In certain TCP/IP platforms, the functionality of the session
layer, the presentation layer, and the application layer are all
performed by the application.
[0044] FIG. 5 illustrates an embodiment of a network 250 in which
teleconferencing may take place. The network may include a digital
network 252 and a telephone network 254. The digital network 252
may include, for example, a Local Area Network (LAN), a Wide Area
Network (WAN), or a public network such as the Internet.
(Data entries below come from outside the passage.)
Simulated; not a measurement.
{"formula": "HfTiMnFe", "space_group": "F-43m", "property": "optical response and colour of a metal", "method": {"name": "r²SCAN", "program": "dft", "known_error": "In our tests on 21 metals, its reflectance near 633 nm missed the measured one by 4 percentage points in the median, but by 19 to 28 in copper, TiN and AuAl₂, and in an earlier test by 38 in VN."}, "notes": ["The spectrum is that of independent particles, without local fields or spin–orbit coupling. The free electrons' damping isn't calculated, but taken as 0.1 eV. The transitions between bands are smeared by 0.1 eV, and their lifetimes, which would smooth peaks and dips, are left out.", "A reflectance is a flat surface's at normal incidence, and the colour is that of its mirror reflection in daylight. They and ε are means over polarisations. The film is free-standing and has that mean ε, and the sunlight is AM1.5G. The sphere is far smaller than the wavelength, and a value for a range is a mean over photon energy. The dip is the lowest clear local minimum from 390 to 750 nm, and its place is only rough.", "These are the figures of the magnetic order that is given, and can change much with that order. The plasma energy and colour can be far off if the moments are false.", "The lowest plasmon is taken as the first energy at which ε₁ rises through zero with an ε₂ under 2, or under 5 if that zero is sharp. The strongest peak of energy loss can lie far higher. Over 8 eV ε₁ often grazes zero, so the plasmon can be many eV wide, and another zero could have counted. Its energy hasn't been tested against measurement.", "The remaining notes are on the crystal's structure and ground state.", "r²SCAN puts the magnetic metals Cr, Fe and Co too low in energy beside many of their compounds, so one that has been made can seem unstable, most of all where that element is among its competing phases.", "r²SCAN can give a metal moments that are too large, or that the real one lacks, and can choose the wrong order."], "values": {"unscreened_plasma_energy_of_free_electrons_eV": 5.72, "lowest_plasmon_eV": 15.38, "interband_onset_eV": null, "reflectance_percent": {"450 nm": 42, "550 nm": 46, "633 nm": 44, "650 nm": 44}, "permittivity_at_633_nm": {"ε1": 2.8, "ε2": 13}, "dip_in_reflectance": {"wavelength_nm": 440, "reflectance_percent": 42}, "interband_ε2": {"0.5 eV": 30, "0.75 eV": 22, "1 eV": 23, "1.25 eV": 15, "1.5 eV": 12, "2 eV": 13, "3 eV": 14, "5 eV": 14}, "colour_CIELAB": {"L*": 73, "a*": -3, "b*": 3, "C*": 4}, "sunlight_absorbed_by_an_opaque_piece_percent": 43, "daylight_through_a_10_nm_film_percent": 30, "absorption_of_a_small_sphere_in_water_um2_per_um3": {"400 to 700 nm": 16, "700 to 1350 nm": 8.4}, "mean_interband_ε2_from_800_to_2500_nm": 19}, "structure": {"cell": {"a": 6.313}, "sites": [["Hf", "4a", 0, 0, 0], ["Ti", "4b", 0.5, 0.5, 0.5], ["Mn", "4c", 0.25, 0.25, 0.25], ["Fe", "4d", 0.75, 0.75, 0.75]], "relaxed_in": "r²SCAN", "starting_structure": "a calculated one from the Alexandria database"}, "ground_state": {"method": "r²SCAN", "program": "dft", "energy_above_hull_meV_per_atom": 101, "magnetic_order": "ferrimagnetic"}, "notes_on_the_results": {"notes": ["The mean ε₁ first rises through zero at 1.75 eV, but with an ε₂ of 12 that is too damped to count as a plasmon. The lowest zero that is sharp, or has little loss, is the plasmon at 15.38 eV.", "Up to 8 eV, the mean ε₂ of the transitions between bands has a local peak of 15 at 2.2 eV. It is already over 1 at 0.3 eV, the lowest energy that is looked at, so no onset is given. A clear window, in which it stays under 1 just above the plasmon, is looked for only where the plasmon lies under 5 eV.", "The absorption of a small sphere of it in water has no strong, clear peak between 0.5 and 5 eV, but rises to 39 μm² per μm³ by 5 eV. The sphere's plasmon needs ε₁ near −3.5 and a small ε₂."]}, "run_times": {"this_property": ["r²SCAN single point with independent-particle optics (4 atoms, 15×15×15 k-mesh, 77 bands, k·p interpolation between the k-points, spin-polarised): 2.9 min on 4 vCPUs (Intel Xeon)."]}}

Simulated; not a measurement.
{"formula": "LaPdGa6", "space_group": "P4/mmm", "property": "phonon-limited electrical resistivity", "method": {"name": "Harmonic phonons and their coupling to the electrons by linear response in r²SCAN, without spin–orbit coupling, and then the Boltzmann equation, whose result our own script scales to the converged plasma energy", "program": "dft", "known_error": "In our tests it gave 0.35 to 1.6 times the measured resistivities of 37 compounds, and typically 0.85 times."}, "notes": ["The mesh of phonons stands for a supercell 12 Å wide. The electrons' smearing of 0.4 eV, with which the phonons were calculated, can hide a weak charge-density wave. For the sums over the Fermi surface, the phonons and their coupling were interpolated onto a much denser mesh.", "The resistivity that is given without an axis is the inverse of the conductivity's mean over directions, the mean free path is a mean too, and the plasma energy a root mean square.", "In our tests on 20 superconductors, λ in r²SCAN was typically 1.5 times the value inferred from experiment."], "structure": {"cell": {"a": 4.386, "c": 7.888}, "sites": [["La", "1a", 0, 0, 0], ["Pd", "1b", 0, 0, 0.5], ["Ga", "2h", 0.5, 0.5, 0.1536], ["Ga", "4i", 0, 0.5, 0.3298]], "relaxed_in": "r²SCAN", "starting_structure": "a calculated one from the Materials Project"}, "values": {"resistivity_300K_microohm_cm": 24, "resistivity_by_axis_300K_microohm_cm": {"a": 20, "c": 45}, "resistivity_rise_300K_percent_per_K": 0.35, "resistivity_77K_microohm_cm": 4.6, "resistivity_of_8nm_wire_along_best_of_three_axes_300K_microohm_cm": 37, "current_weighted_mean_free_path_300K_nm": 8.0, "drude_lifetime_300K_fs": 9.1, "electronic_thermal_conductivity_by_wiedemann_franz_300K_W_per_m_K": 31, "plasma_energy_eV": 4.7, "plasma_energy_by_axis_eV": {"a": 5.2, "c": 3.5}, "root_mean_square_fermi_speed_1e6_m_per_s": 0.75, "states_of_both_spins_at_fermi_level_per_eV_per_atom": 0.29, "electron_phonon_coupling_lambda": 0.47, "transport_electron_phonon_coupling": 0.45, "phonon_energy_below_which_half_of_the_transport_coupling_lies_meV": 11, "phonon_energy_below_which_half_of_the_resistivity_at_77K_lies_meV": 9.7}, "ground_state": {"method": "r²SCAN", "program": "dft", "energy_above_hull_meV_per_atom": 0, "magnetic_order": "none"}, "notes_on_the_results": {"notes": ["In μΩ cm, the resistivity is 1207 times the transport coupling, λ_tr, over the square of the plasma energy in eV, times 0.97 for how fully 300 K excites the phonons, and times 1.01 for the rest: the current favours the states that scatter least, and the bands change within kT of the Fermi level. The rise with temperature and the value at 77 K are by Ziman's formula, which at 77 K lay 10 to 80% above the full Boltzmann equation in our tests.", "The wire is a square one along a, the best of three directions at right angles, whose walls scatter every electron diffusely. Wires in other directions may differ: in our two tests on cubic metals, they gave up to 7% more in NiAl, and about twice as much in ReO₃.", "The mean free path isn't scaled to the converged plasma energy, and its convergence with the mesh for the Fermi surface wasn't checked. With an eighth of the points on the mesh for the Fermi surface, the resistivity comes out 1% lower, and the wire's differs by under 1%. The full mesh's density of states is within 3% of the converged one. The phonons' own mesh wasn't refined. At q = (0, 0, 0.5), q = (0.5, 0, 0.5) and q = (0.5, 0.5, 0.5) in the reciprocal axes of the cell that is given, where a distortion would double the primitive cell, the phonons are merely interpolated, so an instability there could be missed."]}, "run_times": {"this_property": ["r²SCAN single point, 2 runs (8 atoms): 6 s (64 k-points) and 16 s (576 k-points) on 4 vCPUs (AMD EPYC).", "r²SCAN relaxation (8 atoms, 294 k-points, 5 steps): 18 s on 4 vCPUs (AMD EPYC).", "r²SCAN DFPT electron–phonon coupling with its ground state, Boltzmann resistivity and Eliashberg equations (8 atoms, 216 k-points, 8-point q-mesh, 4,096-point fine k- and q-mesh): 37 min on 60 vCPUs (Intel Xeon).", "Together these used 37 vCPU-hours."]}}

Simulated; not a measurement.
{"formula": "Ni5GeSe2", "space_group": "I4/mmm", "property": "magnetic ordering temperature, exchange couplings and magnons", "method": {"name": "r²SCAN linear response, with a classical Monte Carlo", "program": "The DFT code and UppASD 6.0.2"}, "notes": ["The spins are turned slightly, with all the electrons free to relax, and the energy is mapped on E = −Σ J e·e over pairs of unit vectors, so a positive J favours parallel spins.", "The response is on a k-mesh of 1,125 points, with 92 empty bands and a smearing of 0.1 eV.", "The Curie–Weiss temperature is much rougher than an ordering temperature, and can have the wrong sign where couplings compete.", "A coupling's neighbours are the number of such pairs that an atom of its first site has, on average.", "An element's sites are numbered as they come in the structure."], "caution": "Some of these results are doubtful; see the notes after them.", "structure": {"cell": {"a": 3.576, "c": 17.91}, "sites": [["Ni", "2a", 0, 0, 0], ["Ni", "8g", 0, 0.5, 0.0963], ["Ge", "2b", 0, 0, 0.5], ["Se", "4e", 0, 0, 0.1785]], "relaxed_in": "r²SCAN+rVV10", "starting_structure": "a calculated one from the Open Quantum Materials Database"}, "values": {"neel_temperature_K": 96, "mean_field_temperature_K": 119, "curie_weiss_temperature_K": 73, "model_keeps_the_order": true, "magnon_bandwidth_meV": 358, "fastest_magnon_speed_km_per_s": 41, "slowest_magnon_speed_km_per_s": 25, "mean_spins_with_what_they_induce_μB": {"Ni2": 0.27}, "chief_couplings": [{"pair": "Ni2–Ni2", "distance_Å": 2.53, "neighbours": 4, "spins": "parallel", "J_meV": 4.98}, {"pair": "Ni2–Ni2", "distance_Å": 3.45, "neighbours": 1, "spins": "opposed", "J_meV": -0.35}, {"pair": "Ni2–Ni2", "distance_Å": 3.58, "neighbours": 2, "spins": "parallel", "J_meV": -1.25}, {"pair": "Ni2–Ni2", "distance_Å": 3.58, "neighbours": 2, "spins": "parallel", "J_meV": 0.79}, {"pair": "Ni2–Ni2", "distance_Å": 4.28, "neighbours": 4, "spins": "opposed", "J_meV": -0.36}, {"pair": "Ni2–Ni2", "distance_Å": 4.97, "neighbours": 4, "spins": "opposed", "J_meV": -0.5}, {"pair": "Ni2–Ni2", "distance_Å": 5.06, "neighbours": 4, "spins": "parallel", "J_meV": 1.22}, {"pair": "Ni2–Ni2", "distance_Å": 5.65, "neighbours": 8, "spins": "parallel", "J_meV": -0.18}, {"pair": "Ni2–Ni2", "distance_Å": 6.06, "neighbours": 4, "spins": "opposed", "J_meV": -0.26}, {"pair": "Ni2–Ni2", "distance_Å": 7.59, "neighbours": 4, "spins": "parallel", "J_meV": 0.57}]}, "ground_state": {"method": "r²SCAN+rVV10", "program": "dft", "energy_above_hull_meV_per_atom": 0, "magnetic_order": "antiferromagnetic"}, "notes_on_the_results": {"notes": ["In this calculation it is a metal.", "All of one atom's couplings add up to: Ni2 +30.9 meV. In such a sum each counts as positive where it favours this order. The model fades them out between 7 and 14 Å, and each sum is of the faded ones, though the chief couplings are given whole. In the model, parallel spins lie 6.0 meV per spin above this order, with the structure held.", "In the model this order is stable against every small turn, so no spiral, canting or other order lies lower.", "In one direction its order has next to no stiffness, since its layers or chains are hardly coupled or since couplings cancel, and a lone layer or chain of such spins never quite orders. So the Monte Carlo's figure is only an estimate: the temperature at which the order spreads across the finite sample that was simulated, or across one of its layers. Whether and where the real crystal orders would depend on its anisotropy and on quantum fluctuations, which are left out.", "The magnons are from linear spin-wave theory without anisotropy. The higher magnons would be broadened by the electrons' spin flips. The model holds these small moments at a fixed size, so its magnons may be far off.", "Moments this small change their size as they turn, which the model leaves out, so the temperatures may be wrong by a factor of two or more.", "The remaining notes are on the crystal's structure and ground state.", "DFT often gives a metal weak moments that the real one lacks, so this one's may not be real."]}, "run_times": {"this_property": ["r²SCAN single point (8 atoms, 128 k-points, spin-polarised, light settings): 14 s on 4 vCPUs (AMD EPYC).", "r²SCAN single point with exchange couplings (8 atoms, 1,125 k-points, spin-polarised): 53 min on 16 vCPUs (AMD EPYC).", "UppASD, classical Heisenberg Monte Carlo temperature scan with the model's ground state and spin waves (4 spins and 818 couplings per cell, supercells of some thousands of spins): 41 s on 16 vCPUs (AMD EPYC).", "Together these used 14 vCPU-hours."]}}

The
telephone network 254 may include, for example, a Public Switched
Telephone Network (PSTN) or a Private Branch Exchange (PBX).
[0045] The network 250 may include a first teleconferencing node
256 and a second tele conferencing node 258 coupled to the digital
network 252. The network 250 may also include a third
teleconferencing node 260 and a fourth teleconferencing node 262
coupled to the telephone network 254. In addition, a mixer 264 may
be coupled to the digital network 252 and/or the telephone network
254 and may receive information transmitted from the
teleconferencing nodes 256-262 and transmit data to the
teleconferencing nodes 256-262.
[0046] The teleconferencing nodes 260 and 262 coupled to the
telephone network 254 may, when transmitting streams, transmit TDM
formatted information across the telephone network 254. That TDM
formatted information may be converted to packet-based format by a
gateway (not shown) and communicated to the mixer 264.
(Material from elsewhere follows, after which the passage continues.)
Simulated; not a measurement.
{"formula": "MnP3O9", "space_group": "P-1", "property": "relaxed structure and formation energy", "method": {"name": "r²SCAN+U (U = 1.7 eV on Mn)", "program": "dft", "known_error": "On oxides and halides with a U in our tests, it missed measured formation enthalpies by 0.03 eV per atom and volumes by 1% on average. Its competing phases and elements may have used any of our builds. Put on one zero, their energies agreed within 0.13 meV per atom in nine of ten, but about one magnetic run in fifty ended in another state."}, "notes": ["The hull is built from a list of measured and predicted phases of these elements, in the same method. Most of those were relaxed by a learned potential and then loosely by DFT, which in a few left the potential's cell as it was.", "The energies of the metals with a U, and of O₂, F₂ and Cl₂, each have a shift that is fitted to measured formation enthalpies.", "A label such as P1 counts that element's sites, in the structure's order.", "The formation energy is relative to Mn's fitted energy, black P (measured enthalpies usually start from red P or else from white P, which lies higher) and O₂'s fitted energy.", "In our tests on oxides, the gap in r²SCAN with a U missed measured ones by 0.5 eV on average, and was about as often too wide as too narrow.", "r²SCAN+U can choose the wrong magnetic order, or give one to a crystal that really has none."], "caution": "Some of these results are doubtful; see the notes after them.", "values": {"formation_energy_eV_per_atom": -2.294, "energy_above_hull_meV_per_atom": 53, "band_gap_eV": 1.94, "gap_is_direct": false, "least_direct_gap_eV": 1.96, "density_g_per_cm3": 2.97, "volume_Å3_per_atom": 12.53, "magnetic_order": "antiferromagnetic", "kind_of_order_is_decided_in_this_method": true, "net_moment_μB_per_formula_unit": 0.0, "dimensions_of_bonding": 3, "is_polar": false, "nearest_neighbours_Å": {"P–O": 1.46, "Mn–O": 1.89}, "neighbours": {"Mn": "6 O (5 at 1.89 to 2.06 and 1 at 2.68 Å)", "P1, P2 and P3": "4 O at 1.46 to 1.63 Å", "O1, O7 and O8": "2 P at 1.56 to 1.63 Å (130 to 141° apart)", "O2": "1 P at 1.52 Å and 2 Mn at 1.94 and 2.68 Å", "O3, O4, O5 and O6": "1 P at 1.47 to 1.52 Å and 1 Mn at 1.89 to 2.06 Å (P–O–Mn 134 to 173°)", "O9": "1 P at 1.46 Å"}, "shortest_distances_of_other_pairs_Å": {"Mn–Mn": 3.72}, "lowest_mixture_of_other_formulas": [{"formula": "Mn2P5O16", "space_group": "P2/c", "share_of_atoms": 0.59, "formation_energy_eV_per_atom": -2.291, "structure_is_from": "the Materials Project"}, {"formula": "MnP4O11", "space_group": "P2_1/c", "share_of_atoms": 0.41, "formation_energy_eV_per_atom": -2.353, "structure_is_from": "the Materials Project"}], "energy_above_that_mixture_meV_per_atom": 22}, "measured": ["Measured on MnP3O9 (Pccn): volume 12.66 Å³/atom (diffraction)."], "structure": {"cell": {"a": 6.699, "b": 6.995, "c": 7.173, "alpha": 95.05, "beta": 102.7, "gamma": 92.82}, "sites": [["Mn", "2i", 0.1028, 0.1694, 0.352], ["P", "2i", 0.0963, 0.6649, 0.3007], ["P", "2i", 0.2159, 0.1351, 0.9487], ["P", "2i", 0.4613, 0.3088, 0.7137], ["O", "2i", 0.0629, 0.2993, 0.8936], ["O", "2i", 0.0594, 0.8128, 0.4552], ["O", "2i", 0.0834, 0.4589, 0.3245], ["O", "2i", 0.1341, 0.9456, 0.8357], ["O", "2i", 0.2612, 0.1336, 0.1627], ["O", "2i", 0.35, 0.1754, 0.5394], ["O", "2i", 0.303, 0.7386, 0.254], ["O", "2i", 0.4209, 0.2047, 0.8978], ["O", "2i", 0.4261, 0.5126, 0.7278]], "relaxed_in": "r²SCAN+U (U = 1.7 eV on Mn)", "before_relaxation": {"source": "a calculated one from the Materials Project", "space_group": "P-1", "cell": {"a": 6.811, "b": 7.253, "c": 7.3, "alpha": 95.02, "beta": 100.26, "gamma": 93.14}, "sites": [["Mn", "2i", 0.0872, 0.1821, 0.3408], ["P", "2i", 0.1181, 0.6664, 0.3088], ["P", "2i", 0.1926, 0.1465, 0.9307], ["P", "2i", 0.4369, 0.3257, 0.6859], ["O", "2i", 0.0143, 0.2812, 0.885], ["O", "2i", 0.0725, 0.805, 0.4627], ["O", "2i", 0.0836, 0.4644, 0.3176], ["O", "2i", 0.1433, 0.9582, 0.8199], ["O", "2i", 0.2384, 0.1433, 0.1411], ["O", "2i", 0.3318, 0.1881, 0.5226], ["O", "2i", 0.3335, 0.7305, 0.2763], ["O", "2i", 0.3832, 0.2452, 0.877], ["O", "2i", 0.4109, 0.5254, 0.6889]]}}, "notes_on_the_results": {"notes": ["DFT reaches this structure both by itself and after a learned potential has taken the relaxation's first steps. No distortion of lower symmetry was looked for, except any that an order of spins or orbitals brings, so the crystal may be unstable against one.", "The crystal's relaxation moved far from the starting structure.", "Through its 6 O, Mn shares an edge with 1 Mn, and corners with 6 P. Through its 4 O, P1 shares corners with 3 Mn and 2 P (P–O–P 133 to 141°). Through its 4 O, P2 shares corners with 2 Mn and 2 P (P–O–P 130 to 133°). Through its 4 O, P3 shares corners with 1 Mn and 2 P (P–O–P 130 to 141°).", "The crystal lies 53 meV per atom above another structure of this formula, one from the Materials Project in space group Pccn. That structure has a formation energy of −2.347 eV per atom and 12.9 Å³ per atom, and is listed with 52 atoms in its primitive cell. On its own mesh of k-points, that structure's gap is 1.5 eV in r²SCAN+U (a full calculation may find another magnetic order, and a gap that differs by about 1 eV). The Materials Project or the COD lists a sample in that space group.", "Occupations of the d shells' natural orbitals, out of 1 for each spin, with U = 1.7 eV on Mn: Mn, majority 0.99 × 3, 0.98, 0.40 and minority 0.23, 0.11, 0.08, 0.07, 0.06.", "The electrons with a U may settle in several states, and this is the lowest that a search found in this cell.", "The band gap is indirect, from the zone-boundary point k = (0, 0.5, −0.5) to a point near k = (0.27, −0.31, 0.43). The least direct gap lies at the zone-boundary point k = (0, 0.5, −0.5). Here k is in the reciprocal axes of the conventional cell."]}, "run_times": {"relaxation_and_ground_state": ["The learned potential PET-OMat, first guess at the structure, which DFT may not use (26 atoms): 17 s on 4 vCPUs (AMD EPYC).", "r²SCAN+U single point, 30 runs (spin-polarised): from 7 s (26 atoms, 36 k-points, light settings) to 95 s (26 atoms, 144 k-points) on 16 vCPUs, summing to 10 min.", "r²SCAN+U search for the lowest filling of the orbitals, 3 runs (26 atoms, spin-polarised, light settings): from 34 s (12 k-points) to 60 s (8 k-points) on 4 vCPUs (Intel Xeon), summing to 2.5 min.", "r²SCAN+U relaxation, 2 runs (26 atoms, spin-polarised): 38 s (3×3×3 k-mesh, 12 steps) and 64 s (36 k-points, 10 steps) on 16 vCPUs (Intel Xeon).", "r²SCAN+U single point with band energies, 2 runs (26 atoms, 144 k-points, spin-polarised): 81 s (bands at 37 k-points) and 2.6 min (bands at 126 k-points) on 16 vCPUs (Intel Xeon).", "Together these used 4.4 vCPU-hours."]}}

[0047] Information may comprise any data capable of being
represented as a signal, such as an electrical signal, optical
signal, acoustical signal and so forth. Examples of information in
this context may include voice and acoustic data, graphics, images,
video, text and so forth.
[0048] FIG. 6 illustrates an embodiment of a one-to-one
conferencing system 300 in which a mixer is used for each
conferencing location. Each conferencing location may be referred
to herein as a "party." The conferencing systems 300 and 350
illustrated in FIGS. 6 and 7 are typical of a centralized
conferencing model, wherein all participants call in to a
conferencing server containing one or more mixers that provide
audio and/or video streams for all sub-conferences, but application
is not limited to such a centralized conferencing model.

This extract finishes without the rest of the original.